**ABOUT THIS TASK:** The listing below should be written out again word for word, please.

**INFORMATION GIVEN:**
Mg5S3Se2 (I-4m2, no. 119) / LDA / calculated direct band gap: 2.525 eV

Computed values

## Y<sub>3</sub>GeS<sub>2</sub> in #71
r2SCAN results
remark: metallic, and in good metals electrons carry most of the heat
bulk over shear modulus: 1.46
longitudinal sound speed: 5.74 km/s
transverse sound speed: 3.44 km/s
mean sound speed: 3.80 km/s
Debye temperature: 400 K
minimum lattice thermal conductivity: 0.87 W/(m K)

## Ti4Si2CN in P-3m1
r2SCAN results
shear modulus: 128 GPa
Young's modulus: 312 GPa
Poisson ratio: 0.22
density: 4.53 g/cm³
hydrostatic bulk modulus: 182 GPa
universal anisotropy index: 0.18

## Au<sub>3</sub>NiHf<sub>2</sub> in #99
r2SCAN results
bulk modulus: 175 GPa

## ZnRu<sub>2</sub>Sc<sub>8</sub> in #44
r2SCAN results
absorption of a small sphere in water (400 to 700 nm): 13 μm²/μm³
absorption of a small sphere in water (700 to 1350 nm): 4.5 μm²/μm³

## PtRh<sub>2</sub>Ca<sub>8</sub> in #8
r2SCAN results
field gradient Vzz (Rh): -6.48 ×10²¹ V/m²
field gradient's asymmetry (Rh): 0.15

## PuNiK<sub>2</sub>O<sub>6</sub> in #139
r2SCAN+U results
electron mass (in the ab plane): 2.1 m_e

## SnGaPd<sub>4</sub>Sc<sub>2</sub> in #166
r2SCAN results
interband ε2 (0.5 eV): 61
interband ε2 (0.75 eV): 37
interband ε2 (1 eV): 27
interband ε2 (1.25 eV): 15
interband ε2 (1.5 eV): 24
interband ε2 (2 eV): 7.7

## Bi<sub>5</sub>Zn<sub>2</sub>Ca<sub>5</sub> in #12
r2SCAN+rVV10 results
resistivity times mean free path along worst axis: 77.5 ×10⁻¹⁶ Ω m²

## NiLaC<sub>2</sub> in #38
r2SCAN results
unscreened plasma energy of free electrons: 3.13 eV
least unscreened plasma energy over polarisations: 2.56 eV
lowest plasmon: 13.67 eV
interband onset: 0.49 eV
sunlight absorbed by an opaque piece: 59 %
daylight through a 10 nm film: 38 %

## YBa<sub>2</sub>TlO<sub>5</sub> in #36
r2SCAN results
energy above hull: 27 meV/atom
cohesive energy: 5.28 eV/atom
density: 7.05 g/cm³
formation energy with spin-orbit coupling: -2.551 eV/atom

## K2InAsCl6 in R3
r2SCAN+rVV10 results
energy above hull: 219 meV/atom
cohesive energy: 2.98 eV/atom
density: 2.68 g/cm³

## Sn<sub>2</sub>Ca<sub>5</sub>P<sub>6</sub> in #55
r2SCAN results
bulk over shear modulus: 2.09
longitudinal sound speed: 5.18 km/s
transverse sound speed: 2.80 km/s
mean sound speed: 3.13 km/s
Debye temperature: 323 K
minimum lattice thermal conductivity: 0.72 W/(m K)

## Sr2Ag5Zn4 in Fmmm
r2SCAN results
formation energy: -0.20 eV per atom

## SnCoBi<sub>2</sub>O<sub>6</sub> in #14
r2SCAN+U shifted to the HSE06 gap results
refractive index at 589 nm (along b): 2.43
refractive index at 589 nm (along c): 2.47
refractive index at 589 nm (perpendicular to the bc plane): 2.48

## In<sub>3</sub>TiHf<sub>4</sub> in #123
r2SCAN results
mean interband ε2 from 800 to 2500 nm: 31

## K<sub>2</sub>EuC<sub>2</sub>O<sub>6</sub> in #166
r2SCAN results
distance to the next valence band of its spin: 0.00 eV

## WGd<sub>2</sub>O<sub>6</sub> in #13
r2SCAN shifted to the HSE06 gap results
onset of direct absorption at 1 per μm: 4.89 eV
calculated onset above band gap: 0.15 eV
onset of direct absorption at 10 per μm: 5.11 eV
direct absorption at 589 nm: 0.00 per μm
efficiency of an ideal solar cell 0.5 μm thick by direct absorption: 0.0 %

## Sr2Mg6Zn3 in P-62m
r2SCAN results
states at the Fermi level: 0.66 per eV per atom

## HoZnAsO in P4/nmm
r2SCAN results
nearest neighbours (Ho–O): 2.23 Å
nearest neighbours (Zn–As): 2.53 Å

## Zn<sub>5</sub>Pd<sub>2</sub> in #127
r2SCAN results
mean Bader basin volume (Pd): 17.2 Å³
mean Bader basin volume (Zn): 14.0 Å³

## MgBaSe<sub>2</sub> in #62
r2SCAN+rVV10 results
electron effective mass: 0.48 electron masses

## Zn<sub>2</sub>Ni<sub>5</sub>GeB<sub>2</sub> in #127
r2SCAN results
states at the Fermi level: 0.44 per eV per atom

## InIr<sub>2</sub>Mg<sub>4</sub>Ge in #187
r2SCAN results
plasma frequency: 4.67 eV
rms Fermi velocity: 5.02 ×10⁵ m/s
resistivity times mean free path: 13.2 ×10⁻¹⁶ Ω m²
lowest plasma frequency: 3.03 eV
highest plasma frequency: 5.30 eV
resistivity times mean free path along best axis: 11.3 ×10⁻¹⁶ Ω m²

## La3CuAl in C2/m
r2SCAN results
plasma frequency: 2.39 eV
rms Fermi velocity: 2.69 ×10⁵ m/s
resistivity times mean free path: 25.1 ×10⁻¹⁶ Ω m²
lowest plasma frequency: 2.20 eV
highest plasma frequency: 2.59 eV
resistivity times mean free path along best axis: 21.8 ×10⁻¹⁶ Ω m²

## Sn<sub>3</sub>Pd<sub>2</sub>RhY<sub>3</sub> in #189
r2SCAN results
states at Fermi level with spin-orbit coupling: 0.38 per eV per atom

## Ga<sub>2</sub>Co<sub>3</sub>Y in #65
r2SCAN results
states at the Fermi level: 0.33 per eV per atom

## Rh<sub>5</sub>VTi<sub>6</sub> in #71
r2SCAN results
interband ε2 (0.5 eV): 67
interband ε2 (0.75 eV): 53
interband ε2 (1 eV): 47
interband ε2 (1.25 eV): 47
interband ε2 (1.5 eV): 42
interband ε2 (2 eV): 24

## Al<sub>2</sub>W<sub>3</sub>GeSi<sub>3</sub> in #5
r2SCAN results
permittivity at 633 nm (ε1): 20
permittivity at 633 nm (ε2): 15

## La6InGe2 in Immm
r2SCAN results
mean Bader charge (La): 0.86 e
mean Bader charge (In): -1.94 e
mean Bader charge (Ge): -1.60 e

## La4CuO7 in C2/m
r2SCAN results
electron density of states mass: 4.3 m_e
effective density of conduction states at 300 K: 2.2e+20 per cm³
distance to the next conduction band of its spin: 1.84 eV
hole mass: 0.73 m_e
hole density of states mass: 2.7 m_e
effective density of valence states at 300 K: 1.1e+20 per cm³

## NiCa<sub>3</sub>Sr in #221
r2SCAN results
calculated band gap: 0.00 eV

## BiNbTi<sub>2</sub> in #123
r2SCAN results
bulk modulus: 126 GPa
W₅Mo₂ (space group No. 69) by SevenNet-0 (machine-learned potential) (remark: without LO-TO splitting) => highest-frequency Γ mode without LO–TO splitting 163 cm-1
wurtzite GaP (space group P63mc) by PET-MAD-S 1.6 (machine-learned potential) (remark: without LO-TO splitting) => highest-frequency Γ mode without LO–TO splitting 363 cm-1; vs experimental value: GaP (F-43m): highest zone-centre phonon 364.2 cm⁻¹ (far-infrared ellipsometry)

**EXERCISE RESULT:**
Mg5S3Se2 (I-4m2, no. 119) / LDA / calculated direct band gap: 2.525 eV

Computed values

## Y<sub>3</sub>GeS<sub>2</sub> in #71
r2SCAN results
remark: metallic, and in good metals electrons carry most of the heat
bulk over shear modulus: 1.46
longitudinal sound speed: 5.74 km/s
transverse sound speed: 3.44 km/s
mean sound speed: 3.80 km/s
Debye temperature: 400 K
minimum lattice thermal conductivity: 0.87 W/(m K)

## Ti4Si2CN in P-3m1
r2SCAN results
shear modulus: 128 GPa
Young's modulus: 312 GPa
Poisson ratio: 0.22
density: 4.53 g/cm³
hydrostatic bulk modulus: 182 GPa
universal anisotropy index: 0.18

## Au<sub>3</sub>NiHf<sub>2</sub> in #99
r2SCAN results
bulk modulus: 175 GPa

## ZnRu<sub>2</sub>Sc<sub>8</sub> in #44
r2SCAN results
absorption of a small sphere in water (400 to 700 nm): 13 μm²/μm³
absorption of a small sphere in water (700 to 1350 nm): 4.5 μm²/μm³

## PtRh<sub>2</sub>Ca<sub>8</sub> in #8
r2SCAN results
field gradient Vzz (Rh): -6.48 ×10²¹ V/m²
field gradient's asymmetry (Rh): 0.15

## PuNiK<sub>2</sub>O<sub>6</sub> in #139
r2SCAN+U results
electron mass (in the ab plane): 2.1 m_e

## SnGaPd<sub>4</sub>Sc<sub>2</sub> in #166
r2SCAN results
interband ε2 (0.5 eV): 61
interband ε2 (0.75 eV): 37
interband ε2 (1 eV): 27
interband ε2 (1.25 eV): 15
interband ε2 (1.5 eV): 24
interband ε2 (2 eV): 7.7

## Bi<sub>5</sub>Zn<sub>2</sub>Ca<sub>5</sub> in #12
r2SCAN+rVV10 results
resistivity times mean free path along worst axis: 77.5 ×10⁻¹⁶ Ω m²

## NiLaC<sub>2</sub> in #38
r2SCAN results
unscreened plasma energy of free electrons: 3.13 eV
least unscreened plasma energy over polarisations: 2.56 eV
lowest plasmon: 13.67 eV
interband onset: 0.49 eV
sunlight absorbed by an opaque piece: 59 %
daylight through a 10 nm film: 38 %

## YBa<sub>2</sub>TlO<sub>5</sub> in #36
r2SCAN results
energy above hull: 27 meV/atom
cohesive energy: 5.28 eV/atom
density: 7.05 g/cm³
formation energy with spin-orbit coupling: -2.551 eV/atom

## K2InAsCl6 in R3
r2SCAN+rVV10 results
energy above hull: 219 meV/atom
cohesive energy: 2.98 eV/atom
density: 2.68 g/cm³

## Sn<sub>2</sub>Ca<sub>5</sub>P<sub>6</sub> in #55
r2SCAN results
bulk over shear modulus: 2.09
longitudinal sound speed: 5.18 km/s
transverse sound speed: 2.80 km/s
mean sound speed: 3.13 km/s
Debye temperature: 323 K
minimum lattice thermal conductivity: 0.72 W/(m K)

## Sr2Ag5Zn4 in Fmmm
r2SCAN results
formation energy: -0.20 eV per atom

## SnCoBi<sub>2</sub>O<sub>6</sub> in #14
r2SCAN+U shifted to the HSE06 gap results
refractive index at 589 nm (along b): 2.43
refractive index at 589 nm (along c): 2.47
refractive index at 589 nm (perpendicular to the bc plane): 2.48

## In<sub>3</sub>TiHf<sub>4</sub> in #123
r2SCAN results
mean interband ε2 from 800 to 2500 nm: 31

## K<sub>2</sub>EuC<sub>2</sub>O<sub>6</sub> in #166
r2SCAN results
distance to the next valence band of its spin: 0.00 eV

## WGd<sub>2</sub>O<sub>6</sub> in #13
r2SCAN shifted to the HSE06 gap results
onset of direct absorption at 1 per μm: 4.89 eV
calculated onset above band gap: 0.15 eV
onset of direct absorption at 10 per μm: 5.11 eV
direct absorption at 589 nm: 0.00 per μm
efficiency of an ideal solar cell 0.5 μm thick by direct absorption: 0.0 %

## Sr2Mg6Zn3 in P-62m
r2SCAN results
states at the Fermi level: 0.66 per eV per atom

## HoZnAsO in P4/nmm
r2SCAN results
nearest neighbours (Ho–O): 2.23 Å
nearest neighbours (Zn–As): 2.53 Å

## Zn<sub>5</sub>Pd<sub>2</sub> in #127
r2SCAN results
mean Bader basin volume (Pd): 17.2 Å³
mean Bader basin volume (Zn): 14.0 Å³

## MgBaSe<sub>2</sub> in #62
r2SCAN+rVV10 results
electron effective mass: 0.48 electron masses

## Zn<sub>2</sub>Ni<sub>5</sub>GeB<sub>2</sub> in #127
r2SCAN results
states at the Fermi level: 0.44 per eV per atom

## InIr<sub>2</sub>Mg<sub>4</sub>Ge in #187
r2SCAN results
plasma frequency: 4.67 eV
rms Fermi velocity: 5.02 ×10⁵ m/s
resistivity times mean free path: 13.2 ×10⁻¹⁶ Ω m²
lowest plasma frequency: 3.03 eV
highest plasma frequency: 5.30 eV
resistivity times mean free path along best axis: 11.3 ×10⁻¹⁶ Ω m²

## La3CuAl in C2/m
r2SCAN results
plasma frequency: 2.39 eV
rms Fermi velocity: 2.69 ×10⁵ m/s
resistivity times mean free path: 25.1 ×10⁻¹⁶ Ω m²
lowest plasma frequency: 2.20 eV
highest plasma frequency: 2.59 eV
resistivity times mean free path along best axis: 21.8 ×10⁻¹⁶ Ω m²

## Sn<sub>3</sub>Pd<sub>2</sub>RhY<sub>3</sub> in #189
r2SCAN results
states at Fermi level with spin-orbit coupling: 0.38 per eV per atom

## Ga<sub>2</sub>Co<sub>3</sub>Y in #65
r2SCAN results
states at the Fermi level: 0.33 per eV per atom

## Rh<sub>5</sub>VTi<sub>6</sub> in #71
r2SCAN results
interband ε2 (0.5 eV): 67
interband ε2 (0.75 eV): 53
interband ε2 (1 eV): 47
interband ε2 (1.25 eV): 47
interband ε2 (1.5 eV): 42
interband ε2 (2 eV): 24

## Al<sub>2</sub>W<sub>3</sub>GeSi<sub>3</sub> in #5
r2SCAN results
permittivity at 633 nm (ε1): 20
permittivity at 633 nm (ε2): 15

## La6InGe2 in Immm
r2SCAN results
mean Bader charge (La): 0.86 e
mean Bader charge (In): -1.94 e
mean Bader charge (Ge): -1.60 e

## La4CuO7 in C2/m
r2SCAN results
electron density of states mass: 4.3 m_e
effective density of conduction states at 300 K: 2.2e+20 per cm³
distance to the next conduction band of its spin: 1.84 eV
hole mass: 0.73 m_e
hole density of states mass: 2.7 m_e
effective density of valence states at 300 K: 1.1e+20 per cm³

## NiCa<sub>3</sub>Sr in #221
r2SCAN results
calculated band gap: 0.00 eV

## BiNbTi<sub>2</sub> in #123
r2SCAN results
bulk modulus: 126 GPa
W₅Mo₂ (space group No. 69) by SevenNet-0 (machine-learned potential) (remark: without LO-TO splitting) => highest-frequency Γ mode without LO–TO splitting 163 cm-1
wurtzite GaP (space group P63mc) by PET-MAD-S 1.6 (machine-learned potential) (remark: without LO-TO splitting) => highest-frequency Γ mode without LO–TO splitting 363 cm-1; vs experimental value: GaP (F-43m): highest zone-centre phonon 364.2 cm⁻¹ (far-infrared ellipsometry)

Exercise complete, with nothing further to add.